Growing up we walked the four blocks to elementary school in nearly all temperatures and weathers. We wore coats with the hoods pulled up over our stocking hats, mittens clipped onto the cuffs, snow pants, and overshoes. When we got to school we put everything in our classroom's cloak hall. At recess and lunch we did all this bundling and unbundling again. The most difficult part was sliding our saddle shoes into the overshoes. The most itchy part was stuffing our full skirts and stiff petticoats against our chapped bare legs inside the snow pants, which usually had a bib and shoulder straps. It would be several grades more before stretch knit ski pants with foot stirrups became the fashion, and could be worn under our skirts for winter recess. After that came the snow boots with fuzzy linings to replace the overshoes. Then we had to carry our shoes to school in a bag.

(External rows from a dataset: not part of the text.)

volume: 22.35 Å³/atom
r²SCAN+rVV10 gap: 0.891 eV
r²SCAN+rVV10 direct gap: 0.939 eV
net moment: 0.400 μB/atom
mean inverse hole mass: 0.16 per electron mass
mean inverse electron mass: 0.24 per electron mass

Polymorph S11 at 750 K, from its state S74 alone, its lowest in free energy:
volume: 22.48 Å³/atom
r²SCAN+rVV10 gap: 1.012 eV
r²SCAN+rVV10 direct gap: 1.020 eV
net moment: 0.400 μB/atom
mean inverse hole mass: 0.05 per electron mass
mean inverse electron mass: 0.09 per electron mass

Polymorph S11 at 900 K, from its state S74 alone, its lowest in free energy:
volume: 22.48 Å³/atom
r²SCAN+rVV10 gap: 1.012 eV
r²SCAN+rVV10 direct gap: 1.020 eV
net moment: 0.400 μB/atom
mean inverse hole mass: 0.05 per electron mass
mean inverse electron mass: 0.09 per electron mass

Polymorph S11 at 1050 K, from its state S74 alone, its lowest in free energy:
volume: 22.48 Å³/atom
r²SCAN+rVV10 gap: 1.012 eV
r²SCAN+rVV10 direct gap: 1.020 eV
net moment: 0.400 μB/atom
mean inverse hole mass: 0.05 per electron mass
mean inverse electron mass: 0.09 per electron mass

Polymorph S11 at 1200 K, from its state S74 alone, its lowest in free energy:
volume: 22.48 Å³/atom
r²SCAN+rVV10 gap: 1.012 eV
r²SCAN+rVV10 direct gap: 1.020 eV
net moment: 0.400 μB/atom
mean inverse hole mass: 0.05 per electron mass
mean inverse electron mass: 0.09 per electron mass

Polymorph S11 at 1500 K, from its state S74 alone, its lowest in free energy:
volume: 22.48 Å³/atom
r²SCAN+rVV10 gap: 1.012 eV
r²SCAN+rVV10 direct gap: 1.020 eV
net moment: 0.400 μB/atom
mean inverse hole mass: 0.05 per electron mass
mean inverse electron mass: 0.09 per electron mass

Polymorph S11 at 1800 K, from its state S74 alone, its lowest in free energy:
volume: 22.48 Å³/atom
r²SCAN+rVV10 gap: 1.012 eV
r²SCAN+rVV10 direct gap: 1.020 eV
net moment: 0.400 μB/atom
mean inverse hole mass: 0.05 per electron mass
mean inverse electron mass: 0.09 per electron mass

Polymorph S4, which is taken as one ordered structure:
volume: 22.46 Å³/atom
r²SCAN+rVV10 gap: 1.069 eV
r²SCAN+rVV10 direct gap: 1.115 eV
net moment: 0.400 μB/atom
mean inverse hole mass: 0.35 per electron mass
mean inverse electron mass: 0.08 per electron mass

Polymorph S12, which is taken as one ordered structure, from its state S107:
volume: 22.37 Å³/atom
r²SCAN+rVV10 gap: 0.893 eV
r²SCAN+rVV10 direct gap: 0.934 eV
net moment: 0.400 μB/atom
mean inverse hole mass: 0.18 per electron mass
mean inverse electron mass: 0.20 per electron mass

Polymorph S6, which is taken as one ordered structure:
volume: 22.43 Å³/atom
r²SCAN+rVV10 gap: 1.055 eV
r²SCAN+rVV10 direct gap: 1.099 eV
net moment: 0.400 μB/atom
mean inverse hole mass: 0.35 per electron mass
mean inverse electron mass: 0.13 per electron mass

Polymorph S13 at 100 K, from its state S13 alone, its lowest in free energy:
volume: 22.54 Å³/atom
r²SCAN+rVV10 gap: 1.037 eV
r²SCAN+rVV10 direct gap: 1.088 eV
net moment: 0.400 μB/atom
mean inverse hole mass: 0.34 per electron mass
mean inverse electron mass: 0.13 per electron mass

Polymorph S13 at 200 K, from its state S13 alone, its lowest in free energy:
volume: 22.54 Å³/atom
r²SCAN+rVV10 gap: 1.037 eV
r²SCAN+rVV10 direct gap: 1.088 eV
net moment: 0.400 μB/atom
mean inverse hole mass: 0.34 per electron mass
mean inverse electron mass: 0.13 per electron mass

Polymorph S13 at 300 K, from its state S13 alone, its lowest in free energy:
volume: 22.54 Å³/atom
r²SCAN+rVV10 gap: 1.037 eV
r²SCAN+rVV10 direct gap: 1.088 eV
net moment: 0.400 μB/atom
mean inverse hole mass: 0.34 per electron mass
mean inverse electron mass: 0.13 per electron mass

Polymorph S13 at 450 K, from its state S13 alone, its lowest in free energy:
volume: 22.54 Å³/atom
r²SCAN+rVV10 gap: 1.037 eV
r²SCAN+rVV10 direct gap: 1.088 eV
net moment: 0.400 μB/atom
mean inverse hole mass: 0.34 per electron mass
mean inverse electron mass: 0.13 per electron mass

Polymorph S13 at 600 K, from its state S113 alone, its lowest in free energy:
volume: 22.27 Å³/atom
r²SCAN+rVV10 gap: 1.001 eV
r²SCAN+rVV10 direct gap: 1.005 eV
net moment: 0.400 μB/atom
mean inverse hole mass: 0.22 per electron mass
mean inverse electron mass: 0.12 per electron mass

Polymorph S13 at 750 K, from its state S113 alone, its lowest in free energy:
volume: 22.27 Å³/atom
r²SCAN+rVV10 gap: 1.001 eV
r²SCAN+rVV10 direct gap: 1.005 eV
net moment: 0.400 μB/atom
mean inverse hole mass: 0.22 per electron mass
mean inverse electron mass: 0.12 per electron mass

Polymorph S13 at 900 K, from its state S113 alone, its lowest in free energy:
volume: 22.27 Å³/atom
r²SCAN+rVV10 gap: 1.001 eV
r²SCAN+rVV10 direct gap: 1.005 eV
net moment: 0.400 μB/atom
mean inverse hole mass: 0.22 per electron mass
mean inverse electron mass: 0.12 per electron mass

Polymorph S13 at 1050 K, from its state S113 alone, its lowest in free energy:
volume: 22.27 Å³/atom
r²SCAN+rVV10 gap: 1.001 eV
r²SCAN+rVV10 direct gap: 1.005 eV
net moment: 0.400 μB/atom
mean inverse hole mass: 0.22 per electron mass
mean inverse electron mass: 0.12 per electron mass

Polymorph S13 at 1200 K, from its state S113 alone, its lowest in free energy:
volume: 22.27 Å³/atom
r²SCAN+rVV10 gap: 1.001 eV
r²SCAN+rVV10 direct gap: 1.005 eV
net moment: 0.400 μB/atom
mean inverse hole mass: 0.22 per electron mass
mean inverse electron mass: 0.12 per electron mass

Polymorph S13 at 1500 K, from its state S113 alone, its lowest in free energy:
volume: 22.27 Å³/atom
r²SCAN+rVV10 gap: 1.001 eV
r²SCAN+rVV10 direct gap: 1.005 eV
net moment: 0.400 μB/atom
mean inverse hole mass: 0.22 per electron mass
mean inverse electron mass: 0.12 per electron mass

Polymorph S13 at 1800 K, from its state S113 alone, its lowest in free energy:
volume: 22.27 Å³/atom
r²SCAN+rVV10 gap: 1.001 eV
r²SCAN+rVV10 direct gap: 1.005 eV
net moment: 0.400 μB/atom
mean inverse hole mass: 0.22 per electron mass
mean inverse electron mass: 0.12 per electron mass

Polymorph S21, which is taken as one ordered structure:
volume: 22.61 Å³/atom
r²SCAN+rVV10 gap: 1.004 eV
r²SCAN+rVV10 direct gap: 1.047 eV
net moment: 0.400 μB/atom
mean inverse hole mass: 0.26 per electron mass
mean inverse electron mass: 0.14 per electron mass

Polymorph S668, which is taken as one ordered structure:
volume: 22.19 Å³/atom
r²SCAN+rVV10 gap: 0.785 eV
r²SCAN+rVV10 direct gap: 0.871 eV
net moment: 0.400 μB/atom
mean inverse hole mass: 0.46 per electron mass
mean inverse electron mass: 0.47 per electron mass

Polymorph S443, which is taken as one ordered structure:
volume: 22.32 Å³/atom
r²SCAN+rVV10 gap: 1.273 eV
r²SCAN+rVV10 direct gap: 1.349 eV
net moment: 0.400 μB/atom
mean inverse hole mass: 0.24 per electron mass
mean inverse electron mass: 0.14 per electron mass

Polymorph S981, which is taken as one ordered structure:
volume: 23.99 Å³/atom
r²SCAN+rVV10 gap: 1.348 eV
r²SCAN+rVV10 direct gap: 1.356 eV
net moment: 0.400 μB/atom
mean inverse hole mass: 0.20 per electron mass
mean inverse electron mass: 0.20 per electron mass

The average r²SCAN+rVV10 gap of polymorph F1 at 300 K, as each ordering's share times its value:
F1-1: 0.9976 × 1.021 = 1.0184
F1-13: 0.0024 × 1.022 = 0.0024
The sum is 1.0209 over shares of 1.0000, which gives 1.021 eV.

The average r²SCAN+rVV10 gap of polymorph F1 at 900 K, as each ordering's share times its value:
F1-13: 0.4921 × 1.022 = 0.5029
F1-1: 0.3586 × 1.021 = 0.3661
F1-65: 0.1349 × 0.998 = 0.1346
F1-138: 0.0145 × 0.994 = 0.0144
The sum is 1.0180 over shares of 1.0001, which gives 1.018 eV.

The mean density of states of polymorph F1 at 300 K, per eV and atom, every 0.2 eV from -8 eV, with each ordering's valence top or Fermi level at 0:
0.00 0.00 0.17 0.31 0.01 0.02 0.21 0.44 0.45 0.49 0.62 1.01 0.99 0.95 0.96 1.09 1.09 1.14 1.20 1.44 1.31 1.26 1.20 0.90 0.22 0.00 0.02 0.33 0.15 0.01 0.19 0.30 0.51 0.97 1.54 1.56 1.21 0.22 0.02 0.28 0.19 0.01 0.00 0.00 0.01 0.20 0.26 0.02 0.00 0.00 0.03 0.21 0.31 0.23 0.30 0.51 0.84 0.72 0.42 0.25 0.42 0.36 0.19 0.26 0.38 0.29 0.36 0.44 0.50 0.60 0.59 0.58

The mean density of states of polymorph F1 at 900 K, per eV and atom, every 0.2 eV from -8 eV, with each ordering's valence top or Fermi level at 0:
0.00 0.00 0.20 0.28 0.01 0.02 0.17 0.40 0.48 0.54 0.64 0.99 0.98 0.93 0.96 1.08 1.14 1.15 1.21 1.40 1.35 1.34 1.18 0.79 0.23 0.01 0.04 0.32 0.13 0.01 0.18 0.30 0.45 0.89 1.64 1.56 1.14 0.29 0.09 0.27 0.18 0.01 0.00 0.00 0.01 0.19 0.27 0.03 0.00 0.01 0.05 0.23 0.27 0.24 0.31 0.55 0.82 0.70 0.41 0.27 0.44 0.34 0.20 0.25 0.34 0.32 0.36 0.45 0.53 0.59 0.59 0.60

Left, the gaps of each polymorph's states that have DFT; in r²SCAN+rVV10 F1 has 0.99 to 1.02 eV. Right, each polymorph with shared sites averaged over its own static orderings alone, with their spread shaded. In r²SCAN+rVV10 F1 has 1.02 eV at 300 K and 1.02 at 900 K.

The density of states of F1, S7 and S4, the lowest 3 polymorphs in the potential at 300 K that have DFT. F1 is averaged over its own static orderings, as weighted at 300 and 900 K. Each state's valence top is put at 0, and each is smeared by 0.1 eV.
-5.8: 0.08 0.00 0.00 0.00 0.00 0.07 0.00 0.00
-3.4: 0.01 0.00 0.00 0.00 0.00 0.00 0.00 0.00
-3.2: 0.14 0.03 0.00 0.00 0.02 0.00 0.00 0.00
-3.0: 0.29 0.07 0.00 0.00 0.04 0.00 0.00 0.00
-2.8: 0.11 0.03 0.00 0.00 0.02 0.00 0.00 0.00
-2.6: 0.12 0.03 0.00 0.00 0.02 0.00 0.00 0.00
-2.4: 0.01 0.00 0.00 0.00 0.00 0.00 0.00 0.00
-2.2: 0.06 0.02 0.00 0.00 0.00 0.00 0.00 0.00
-2.0: 0.59 0.19 0.00 0.00 0.00 0.00 0.00 0.00
-1.8: 1.11 0.36 0.00 0.00 0.00 0.00 0.01 0.00
-1.6: 1.17 0.39 0.00 0.01 0.00 0.01 0.01 0.00
-1.4: 1.43 0.49 0.01 0.01 0.00 0.01 0.01 0.00
-1.2: 1.73 0.61 0.01 0.02 0.00 0.01 0.02 0.00
-1.0: 1.91 0.70 0.01 0.02 0.00 0.01 0.02 0.01
-0.8: 1.98 0.76 0.01 0.01 0.00 0.01 0.02 0.01
-0.6: 2.02 0.79 0.01 0.01 0.00 0.01 0.01 0.01
-0.4: 2.17 0.88 0.00 0.00 0.00 0.02 0.01 0.01
-0.2: 2.24 0.92 0.00 0.00 0.00 0.04 0.01 0.01
0.0: 0.89 0.37 0.00 0.00 0.00 0.03 0.00 0.00
0.2: 0.03 0.01 0.00 0.00 0.00 0.00 0.00 0.00
4.6: 0.01 0.00 0.00 0.00 0.00 0.00 0.00 0.00
4.8: 0.06 0.01 0.00 0.00 0.03 0.00 0.00 0.00
5.0: 0.10 0.01 0.00 0.00 0.04 0.00 0.00 0.00
5.2: 0.12 0.01 0.00 0.00 0.05 0.00 0.00 0.00
5.4: 0.18 0.02 0.00 0.00 0.07 0.00 0.00 0.00
5.6: 0.04 0.00 0.00 0.00 0.02 0.00 0.00 0.00
5.8: 0.12 0.01 0.00 0.00 0.04 0.00 0.00 0.00
6.0: 0.04 0.00 0.00 0.00 0.01 0.00 0.00 0.00
6.2: 0.03 0.00 0.00 0.01 0.00 0.00 0.00 0.00
6.4: 0.13 0.00 0.02 0.02 0.00 0.00 0.00 0.01
6.6: 0.23 0.01 0.05 0.03 0.00 0.00 0.00 0.01
6.8: 0.46 0.01 0.14 0.04 0.00 0.00 0.00 0.01
7.0: 0.84 0.02 0.25 0.09 0.00 0.00 0.00 0.02
7.2: 0.78 0.02 0.22 0.09 0.00 0.00 0.00 0.01
7.4: 0.85 0.03 0.21 0.12 0.00 0.00 0.00 0.02
7.6: 0.72 0.03 0.11 0.12 0.00 0.00 0.00 0.02
7.8: 0.77 0.03 0.08 0.10 0.00 0.00 0.01 0.03
8.0: 0.88 0.03 0.08 0.08 0.00 0.00 0.01 0.05
8.2: 0.91 0.03 0.12 0.06 0.00 0.00 0.01 0.07
8.4: 0.97 0.03 0.18 0.05 0.00 0.00 0.01 0.07
8.6: 0.99 0.04 0.19 0.05 0.00 0.00 0.01 0.08
8.8: 0.88 0.03 0.13 0.05 0.00 0.00 0.01 0.08

Density of states of F2-1250, smeared by 0.1 eV. The gap on the k-mesh is 4.67 eV. The valence top has most weight on Cl p, and the conduction bottom on Cd s. No bands along a path were calculated for this cell of 60 atoms.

Once in awhile we would get to ride to school because musical instruments would suffer too much in the cold if we walked on lesson day. On those days, I got to ride with the other Nancy's violin case in the space behind the backseat of our neighbor's Volkswagen since I was the skinniest, and least musical, maybe.
I wore Buster Brown white anklets year-round. Some girls had tights in black, white, or navy. Stylish girls had red. My first pair of tights were by far the ugliest item of apparel I have ever had. I've been looking at some hosiery color charts, and can't find the color. The tights were in between beige and light taupe in a color I'll call Weathered Prosthesis. They also had a tiny texture that made them look permanently goose-bumped. In the days before Spandex, tights had sags at the ankles and blobs at the knees. The overall effect of these tights on my skinny second grader legs could be called "plucked duckling".
My preschool students wear tights when it is cold, and sometimes even in the Dallas July if they get themselves dressed. The tights have lots of wild stripes and colors. The girls pull on loose threads until they create holes in the tights large enough to pull a leg out, or put an extra appendage in. They also still have LCT, the dreaded Low Crotch Trouble.
While introducing new students to each other this week, my team teacher and I spontaneously combusted into this song:
Lydia, oh Lydia, say have you met Lydia, Lydia, the Tattooed Lady?
And so it is in this new year that I offer this blessing for you and yours:
May the road rise up to meet you.
May the wind be always at your back.
May the sun shine warm upon your face;
the rains fall soft upon your fields and until we meet again,
may God close the curtains while you pull up your tights.